Things To Think About
First: underpayment and poor treatment of charity collectors, and the way in which they ought to be employed. Update: a class action has been launched against marketing giant Appco.
Second: how does wealth and socio-economic status impact the performance of regulators responding to misconduct? The LA Times makes an argument that, in the US, it can matter a great deal.
Third: Speigel paints a sorry portrait of Deutsche Bank, giving a scathing review of its cultural transformation over 20 years.
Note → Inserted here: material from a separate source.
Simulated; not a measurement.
{"formula": "Re6Se7I4", "space_group": "R3c", "property": "point defect", "of": {"defect": "Re vacancy", "site": ["Re", "18b", 0.1561, 0.018, 0.5668]}, "method": {"name": "r²SCAN+rVV10 supercell at one k-point, searched from several starting structures in PBEsol, corrected for its size, and set against HSE06's band edges", "program": "VASP 6.6.1, with our DFT code for the band edges and the permittivity, and pydefect 0.10.1 for the correction"}, "notes": ["Charges from +3 to −3 were calculated, in a supercell of 68 atoms whose images lie 10.3 Å apart. There, at one mean-value k-point, away from Γ, VASP relaxed 18 defect structures with PBEsol, and then, with r²SCAN+rVV10, the best at each charge that the defect held. A relaxation stops, often at its first step in the second functional, once it is predicted to gain under 4 meV more in the first or 8 meV in the second, and that gain is counted. One that runs out of steps may have up to 50 meV left. The size correction (after Kumagai and Oba) uses a static permittivity of 6.3 to 7.3 by axis. Of two sites it is on the one that is lowest at a charge of +1, by 0.34 eV in PBEsol. Its other charges were started only there, and on another site its levels may differ.", "Two or more of the vacancy's holes can bond the anions around it in many ways, and the search began from few of those. In our tests on cations' vacancies a wider one lowered some states by over 1 eV, and changed the stable charges of 25 of 38, mostly by adding a positive one low in the gap. So at the charges that hold that many holes the energy may be too high, and a stable charge or a level may be missing or wrong.", "The remaining notes are on the crystal's structure and ground state.", "The gap in r²SCAN+rVV10 is typically 20 to 30% too narrow, by our tests.", "With spin–orbit coupling a gap in r²SCAN+rVV10 is usually too narrow, so it needn't be nearer the real one than the gap without."], "caution": "Some of these results are doubtful; see the notes after them.", "values": {"host_band_gap_eV": 2.49, "stable_charges": [1, 0, -1, -2, -3], "further_charges_may_be_stable": true, "transition_levels": [{"charges": "+1/0", "above_valence_band_eV": 0.5, "below_conduction_band_eV": 1.99}, {"charges": "0/-1", "above_valence_band_eV": 1.12, "below_conduction_band_eV": 1.37}, {"charges": "-1/-2", "above_valence_band_eV": 1.91, "below_conduction_band_eV": 0.58}, {"charges": "-2/-3", "above_valence_band_eV": 2.42, "below_conduction_band_eV": 0.07}], "formation_energy_with_fermi_level_at_valence_band_top_eV": {"+1": 2.89, "0": 3.39, "-1": 4.51, "-2": 6.42, "-3": 8.85}, "formation_energy_with_fermi_level_in_mid_gap_eV": 3.27, "growth_for_these_energies": {"chemical_potentials_from_elements_at_0_K_eV": {"Re": 0.0}, "in_equilibrium_with": ["elemental Re", "solid Re₃Se₄I from OQMD"]}, "unpaired_electrons": {"+1": 0, "0": 1, "-1": 0, "-2": 1, "-3": 0}, "capture_of_a_carrier": {"charge_before": 0, "captures": "electron", "zero_phonon_line_eV": 1.37, "relaxation_energy_eV": 0.14, "mean_phonon_energy_meV": 14, "huang_rhys_factor": null, "classical_barrier_to_nonradiative_capture_eV": 2.7, "emission_peak_if_radiative_eV": 1.23, "emission_width_at_300_K_eV": 0.2}}, "structure": {"cell": {"a": 10.274, "c": 31.978}, "sites": [["Re", "18b", 0.0175, 0.1544, 0], ["Re", "18b", 0.1561, 0.018, 0.5668], ["Se", "6a", 0, 0, 0.4367], ["Se", "18b", 0.0352, 0.3001, 0.0648], ["Se", "18b", 0.0686, 0.3686, 0.169], ["I", "6a", 0, 0, 0.1397], ["I", "18b", 0.0684, 0.3992, 0.9493]], "relaxed_in": "r²SCAN+rVV10", "starting_structure": "a guess, made by putting other elements into another crystal's structure, and relaxing or resizing it with learned potentials"}, "ground_state": {"method": "r²SCAN+rVV10", "program": "our DFT code", "energy_above_hull_meV_per_atom": 0, "magnetic_order": "none"}, "notes_on_the_results": {"notes": ["Aligned by the mean electrostatic potential, HSE06's valence-band top lies 0.29 eV below r²SCAN+rVV10's, and its conduction-band bottom 0.29 eV above r²SCAN+rVV10's, whose gap is 1.91 eV with the supercell's settings. These values leave out spin–orbit coupling, which narrows the ground state's gap by 0.29 eV. Unless it is said below, a deep level stays put while those edges move, so its depth changes by that edge's shift.", "At a charge of +1, its 3 nearest Se (at first 2.49 to 2.53 Å away) move about 0.1 Å inwards, its 4 nearest Re (at first 2.63 Å away) move about 0.05 Å inwards, and its 2 nearest I (at first 2.79 Å away) move by up to 0.1 Å outwards and 0.3 Å inwards. At a charge of 0, with one unpaired electron and 67% of the atoms' spin on two Se, one Re and one I, its 3 nearest Se (at first 2.49 to 2.53 Å away) move about 0.05 Å inwards, its 4 nearest Re (at first 2.63 Å away) move about 0.05 Å inwards, and its 2 nearest I (at first 2.79 Å away) move by up to 0.2 Å inwards. At a charge of −1, its 3 nearest Se (at first 2.49 to 2.53 Å away) move about 0.05 Å inwards, its 4 nearest Re (at first 2.63 Å away) move by under 0.05 Å on average, and its 2 nearest I (at first 2.79 Å away) move by under 0.05 Å on average. At a charge of −2, with one unpaired electron and 48% of the atoms' spin on one Re, its 3 nearest Se (at first 2.49 to 2.53 Å away) move about 0.05 Å inwards, its 4 nearest Re (at first 2.63 Å away) move by under 0.05 Å on average, and its 2 nearest I (at first 2.79 Å away) move by up to 0.2 Å outwards and 0.1 Å inwards. At a charge of −3, its 3 nearest Se (at first 2.49 to 2.53 Å away) move by up to 0.2 Å outwards and 0.1 Å inwards, its 4 nearest Re (at first 2.63 Å away) move about 0.05 Å outwards, and its 2 nearest I (at first 2.79 Å away) move about 0.1 Å outwards.", "By these energies the crystal can't form from I₂ at 1000 K and 1 bar (−1.06 eV for I), so the growth that needs the least of that gas is taken, whether or not it is the best.", "At a charge of 0 the defect can capture an electron from the conduction-band bottom, which frees 1.37 eV. The atoms then move, by 9.3 amu^½ Å in mass-weighted distance, and give 0.14 eV to phonons, so the emission peaks at 1.23 eV. By the forces that set off that motion, the phonons' mean energy is 14 meV, and so the Huang–Rhys factor is 9.6. That makes the band 0.11 eV wide at half its height in the cold, and 0.20 eV at 300 K. The two states' parabolas cross 2.7 eV up, which is the classical barrier to capture without light. Any error in HSE06's gap passes into these energies. Stiff modes rule the phonons' mean energy, and far softer ones the atoms' motion, so that Huang–Rhys factor can't be trusted. In our tests in GaN, this method's emission peaks were 0.15 to 0.9 eV too low.", "That near the conduction-band bottom, and at so high a charge, (−2/−3) may not lie in the gap at all, given the error of the correction for the cell's size.", "The level (−2/−3) lies inside r²SCAN's own conduction band, and would leave the gap if it moved with that edge to HSE06's. HSE06 often makes so wide a gap too narrow, by a few tenths of an eV or, in the widest, by over 2 eV, so levels may lie further from one edge or both than is given, and one just inside the true gap may be missed. The edges' error also passes into the formation energies of charged states, and of those with a shallow or localised carrier.", "The remaining notes are on the crystal's structure and ground state.", "The ground state's band edges weren't searched for again with spin–orbit coupling, so its gap with that may be too wide."], "on_the_method": {"known_error": "This sort of defect wasn't checked systematically, but donors' levels deeper than 0.1 eV were 0.4 eV from measured ones on average, and anion vacancies' 0.6 eV; formation energies were 0.5 eV off for Schottky and Frenkel pairs, nearly all in halides, and a like calculation of neutral oxygen vacancies was 0.8 eV off."}}, "run_times": {"this_property": ["Our DFT code, r²SCAN single point (34 atoms, 16 k-points): 32 s on 4 vCPUs (Intel Xeon).", "Our DFT code, r²SCAN single point (34 atoms, 50 k-points): 42 s on 16 vCPUs (Intel Xeon).", "Our DFT code, r²SCAN single point with band energies, 3 runs (34 atoms): from 26 s (16 k-points, bands at 19 k-points) to 31 s (16 k-points, bands at 14 k-points) on 16 vCPUs, summing to 84 s.", "Our DFT code, HSE06 single point with band energies (34 atoms, 2×2×2 k-mesh, bands at 1 k-point): 7.7 min on 32 vCPUs (Intel Xeon).", "Our DFT code, r²SCAN DFPT Γ-point phonons, permittivity and Born charges with their ground state (34 atoms, 16 k-points, further k-points of its own for the field's response): 8.0 min on 16 vCPUs (Intel Xeon).", "pydefect, finite-size charge corrections, 22 runs: 2 to 5 s each on 4 vCPUs, summing to 70 s.", "Its runs, timed or not, include those on the perfect crystal, and any on an element, but not those behind its hull of competing phases."]}}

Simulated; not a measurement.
{"formula": "TaNi2S3", "space_group": "P2_1/m", "property": "one free layer's structure and bands, and the energy to peel it off the crystal", "method": {"name": "r²SCAN+rVV10", "program": "dft", "known_error": "In our tests its exfoliation energies lay within the wide scatter of measurements for three crystals and 35% under the one measurement for a fourth, and of gapless layers only graphene has been compared, whose work function it put 0.3 eV too low."}, "notes": ["The layer's values leave out spin–orbit coupling.", "The shortest contact between the crystal's layers is S–S.", "The layer was relaxed with about 14 Å of vacuum between its images, keeping its symmetry, and wasn't tested for distortions or unstable vibrations. Its cell is converged to about 0.3% by its stress, with any steps made between relaxations in fixed cells.", "The space group and the ground state are the bulk crystal's, as are the sizes of the errors in the later notes, though their warnings about the method hold for the layer too."], "values": {"exfoliation_energy_meV_per_Å2": 23.6, "exfoliation_energy_meV_per_atom": 70, "layer_band_gap_eV": 0.0, "layer_states_at_fermi_level_per_eV_per_atom": 0.64, "layer_work_function_eV": 5.44, "layer_magnetic_order": "none", "layer_thickness_between_outermost_nuclei_Å": 3.23, "layer_strain_when_freed_percent": {"least": -0.7, "greatest": 0.0}, "layer_spacing_in_the_crystal_Å": 5.79, "shortest_contact_between_layers_Å": 3.43}, "structure": {"free_layer": {"layer_group_in_its_standard_setting": "p2_1/m11", "cell": {"a": 3.428, "b": 10.232, "gamma": 90.0}, "columns": ["element", "x", "y", "height_Å"], "atoms": [["Ni", 0.75, 0.9705, -0.846], ["Ni", 0.25, 0.4118, -0.008], ["Ni", 0.75, 0.5882, 0.008], ["Ni", 0.25, 0.0295, 0.846], ["Ta", 0.75, 0.2109, -0.17], ["Ta", 0.25, 0.7891, 0.17], ["S", 0.25, 0.088, -1.614], ["S", 0.75, 0.7555, -1.542], ["S", 0.75, 0.4081, -1.389], ["S", 0.25, 0.5919, 1.389], ["S", 0.25, 0.2445, 1.542], ["S", 0.75, 0.912, 1.614]], "relaxed_in": "r²SCAN+rVV10"}, "bulk_crystal": {"cell": {"a": 6.54, "b": 3.452, "c": 9.237, "beta": 101.2}, "sites": [["Ni", "2e", 0.0728, 0.25, 0.4252], ["Ni", "2e", 0.5905, 0.25, 0.0872], ["Ta", "2e", 0.2272, 0.25, 0.7051], ["S", "2e", 0.5726, 0.25, 0.8378], ["S", "2e", 0.7239, 0.25, 0.4908], ["S", "2e", 0.9459, 0.25, 0.1741]], "relaxed_in": "r²SCAN+rVV10", "starting_structure": "a calculated one from the Alexandria database"}}, "ground_state": {"method": "r²SCAN+rVV10", "program": "dft", "energy_above_hull_meV_per_atom": 102, "magnetic_order": "none"}, "run_times": {"this_property": ["r²SCAN+rVV10 single point, 13 runs (12 atoms): from 14 s (96 k-points, cell with vacuum) to 89 s (1,152 k-points) on 16 vCPUs (Intel Xeon), summing to 10 min.", "r²SCAN+rVV10 relaxation in a fixed cell, 4 runs (12 atoms, 96 k-points, cell with vacuum): from 15 s (6 steps) to 21 s (5 steps) on 16 vCPUs (Intel Xeon), summing to 72 s.", "r²SCAN+rVV10 single point with band energies (12 atoms, 96 k-points, bands at 137 k-points, cell with vacuum): 21 s on 16 vCPUs (Intel Xeon).", "Together these used 3.1 vCPU-hours."]}}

Finally: as I sit here in the library of the Melbourne Law School, I’m looking down at what was, a few days ago, the Corkman pub. It’s been demolished without permission, and the footpath is buzzing with angry activity; there are stern-looking CFMEU members posing for photographs, and, when I passed the temporary fencing, I saw the words ‘$1 million penalty not enough’ scrawled across it. So, what’s the offence, and what’s the maximum penalty? I doubt very much a $1M fine will be a sentencing possibility, and I hope the case calls into question the way that maximum penalties for corporations are set in legislation. I can’t help but contrast the agitation around this blatant disrespect for heritage overlay with the radio silence around the case Ashurst defended in August, in which Charbon Coal Pty Ltd, in contravention of its environmental approval, disturbed an Indigenous heritage artefact, and five possible artefacts, considered to have high cultural value. Those artefacts can no longer be located. That company was fined $175,000 plus costs.
Law & Policy Updates
The ACCC is “advocating strongly” for changes to the Horticulture Code, citing serious competition and fair trading issues in its report, Perspectives in Horticulture and Viticulture. In related news, the ACCC has released an interim report on its cattle and beef markets study and is seeking feedback.
Comments on the ACCC’s retail car market study are due 14 November 2016.